*Exercise aim*
The output should be every line below that includes the word "volume".
***** Extracted records *****
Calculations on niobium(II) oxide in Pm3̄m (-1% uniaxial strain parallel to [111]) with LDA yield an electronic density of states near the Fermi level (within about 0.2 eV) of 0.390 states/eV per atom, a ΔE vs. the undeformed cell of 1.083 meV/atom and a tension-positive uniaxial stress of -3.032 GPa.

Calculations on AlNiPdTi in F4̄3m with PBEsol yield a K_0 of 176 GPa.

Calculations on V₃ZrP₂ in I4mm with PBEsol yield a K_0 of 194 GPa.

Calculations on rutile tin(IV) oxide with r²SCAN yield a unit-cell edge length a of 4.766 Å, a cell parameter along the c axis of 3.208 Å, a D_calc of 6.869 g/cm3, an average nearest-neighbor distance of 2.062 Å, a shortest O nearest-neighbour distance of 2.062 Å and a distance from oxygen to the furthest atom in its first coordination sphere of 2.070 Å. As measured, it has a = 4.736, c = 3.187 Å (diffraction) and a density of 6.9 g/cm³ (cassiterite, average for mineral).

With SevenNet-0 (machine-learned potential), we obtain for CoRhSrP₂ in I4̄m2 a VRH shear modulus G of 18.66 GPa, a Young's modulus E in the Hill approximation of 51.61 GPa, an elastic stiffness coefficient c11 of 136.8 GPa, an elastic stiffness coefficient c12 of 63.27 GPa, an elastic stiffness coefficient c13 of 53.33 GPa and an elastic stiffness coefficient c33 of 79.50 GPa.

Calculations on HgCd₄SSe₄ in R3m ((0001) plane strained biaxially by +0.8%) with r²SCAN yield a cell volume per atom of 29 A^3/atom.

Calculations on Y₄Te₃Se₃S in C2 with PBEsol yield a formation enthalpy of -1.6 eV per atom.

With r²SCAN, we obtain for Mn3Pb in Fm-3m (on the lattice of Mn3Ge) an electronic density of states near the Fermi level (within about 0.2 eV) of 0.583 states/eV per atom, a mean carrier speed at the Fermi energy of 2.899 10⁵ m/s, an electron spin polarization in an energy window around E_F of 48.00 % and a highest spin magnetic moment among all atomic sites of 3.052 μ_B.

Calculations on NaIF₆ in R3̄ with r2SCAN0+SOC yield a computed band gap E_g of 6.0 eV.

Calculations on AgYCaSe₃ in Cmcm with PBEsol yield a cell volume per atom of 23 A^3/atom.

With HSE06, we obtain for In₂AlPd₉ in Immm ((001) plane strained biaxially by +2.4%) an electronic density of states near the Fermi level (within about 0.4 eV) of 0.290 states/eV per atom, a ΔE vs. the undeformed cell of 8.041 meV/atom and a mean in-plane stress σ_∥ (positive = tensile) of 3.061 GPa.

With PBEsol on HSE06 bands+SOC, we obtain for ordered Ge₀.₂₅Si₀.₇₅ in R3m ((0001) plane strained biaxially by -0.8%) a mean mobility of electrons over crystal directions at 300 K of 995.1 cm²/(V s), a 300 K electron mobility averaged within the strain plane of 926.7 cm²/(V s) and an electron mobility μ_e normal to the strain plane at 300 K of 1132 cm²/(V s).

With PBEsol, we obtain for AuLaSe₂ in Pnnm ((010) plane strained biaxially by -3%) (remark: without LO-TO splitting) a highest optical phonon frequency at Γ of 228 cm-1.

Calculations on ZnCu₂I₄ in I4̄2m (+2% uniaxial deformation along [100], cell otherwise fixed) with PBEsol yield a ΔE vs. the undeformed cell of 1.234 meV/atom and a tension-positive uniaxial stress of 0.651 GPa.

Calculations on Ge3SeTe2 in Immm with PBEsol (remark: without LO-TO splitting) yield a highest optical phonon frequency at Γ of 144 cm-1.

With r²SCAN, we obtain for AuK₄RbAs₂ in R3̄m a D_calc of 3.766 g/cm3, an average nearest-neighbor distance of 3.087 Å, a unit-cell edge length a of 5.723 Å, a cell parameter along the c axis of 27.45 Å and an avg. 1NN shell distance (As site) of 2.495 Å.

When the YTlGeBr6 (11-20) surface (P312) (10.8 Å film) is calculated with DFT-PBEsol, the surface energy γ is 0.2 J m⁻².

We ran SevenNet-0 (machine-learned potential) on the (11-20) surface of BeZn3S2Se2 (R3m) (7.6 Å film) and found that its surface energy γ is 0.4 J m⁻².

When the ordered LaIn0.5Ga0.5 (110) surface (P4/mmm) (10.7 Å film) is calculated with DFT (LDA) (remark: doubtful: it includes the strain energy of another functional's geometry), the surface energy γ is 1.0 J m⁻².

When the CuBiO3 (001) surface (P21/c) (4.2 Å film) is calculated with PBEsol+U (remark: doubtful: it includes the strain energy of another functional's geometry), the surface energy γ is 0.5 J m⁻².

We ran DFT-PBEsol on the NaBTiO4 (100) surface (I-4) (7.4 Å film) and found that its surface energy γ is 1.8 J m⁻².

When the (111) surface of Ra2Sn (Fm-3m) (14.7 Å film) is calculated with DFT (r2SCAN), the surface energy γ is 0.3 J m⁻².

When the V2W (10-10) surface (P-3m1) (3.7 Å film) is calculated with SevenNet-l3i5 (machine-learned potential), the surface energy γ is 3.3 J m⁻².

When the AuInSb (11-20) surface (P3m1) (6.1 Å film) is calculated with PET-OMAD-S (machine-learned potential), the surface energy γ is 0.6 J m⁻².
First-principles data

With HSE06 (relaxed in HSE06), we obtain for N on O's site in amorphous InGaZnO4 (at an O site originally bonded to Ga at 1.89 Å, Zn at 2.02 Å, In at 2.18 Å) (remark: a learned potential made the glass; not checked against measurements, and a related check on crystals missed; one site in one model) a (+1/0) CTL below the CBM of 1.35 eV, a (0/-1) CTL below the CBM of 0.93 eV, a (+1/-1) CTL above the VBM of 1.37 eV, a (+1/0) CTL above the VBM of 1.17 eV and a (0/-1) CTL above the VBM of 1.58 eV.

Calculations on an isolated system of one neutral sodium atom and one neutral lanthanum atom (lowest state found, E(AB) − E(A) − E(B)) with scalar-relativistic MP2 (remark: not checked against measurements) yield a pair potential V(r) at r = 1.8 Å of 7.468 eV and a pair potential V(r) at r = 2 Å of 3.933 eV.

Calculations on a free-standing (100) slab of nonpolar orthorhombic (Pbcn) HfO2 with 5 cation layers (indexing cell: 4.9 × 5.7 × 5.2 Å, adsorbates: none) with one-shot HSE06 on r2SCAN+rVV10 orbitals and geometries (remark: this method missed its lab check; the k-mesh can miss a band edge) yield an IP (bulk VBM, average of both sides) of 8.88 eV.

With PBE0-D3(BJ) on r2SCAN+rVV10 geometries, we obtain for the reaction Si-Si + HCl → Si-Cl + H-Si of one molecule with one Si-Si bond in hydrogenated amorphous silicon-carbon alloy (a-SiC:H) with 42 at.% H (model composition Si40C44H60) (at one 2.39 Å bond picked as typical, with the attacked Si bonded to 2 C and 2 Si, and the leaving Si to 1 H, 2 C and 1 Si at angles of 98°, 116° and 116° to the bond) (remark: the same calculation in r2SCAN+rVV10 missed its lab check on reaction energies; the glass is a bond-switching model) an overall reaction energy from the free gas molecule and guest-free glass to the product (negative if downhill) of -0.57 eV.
*****
*Exercise result*
Calculations on HgCd₄SSe₄ in R3m ((0001) plane strained biaxially by +0.8%) with r²SCAN yield a cell volume per atom of 29 A^3/atom.
Calculations on AgYCaSe₃ in Cmcm with PBEsol yield a cell volume per atom of 23 A^3/atom.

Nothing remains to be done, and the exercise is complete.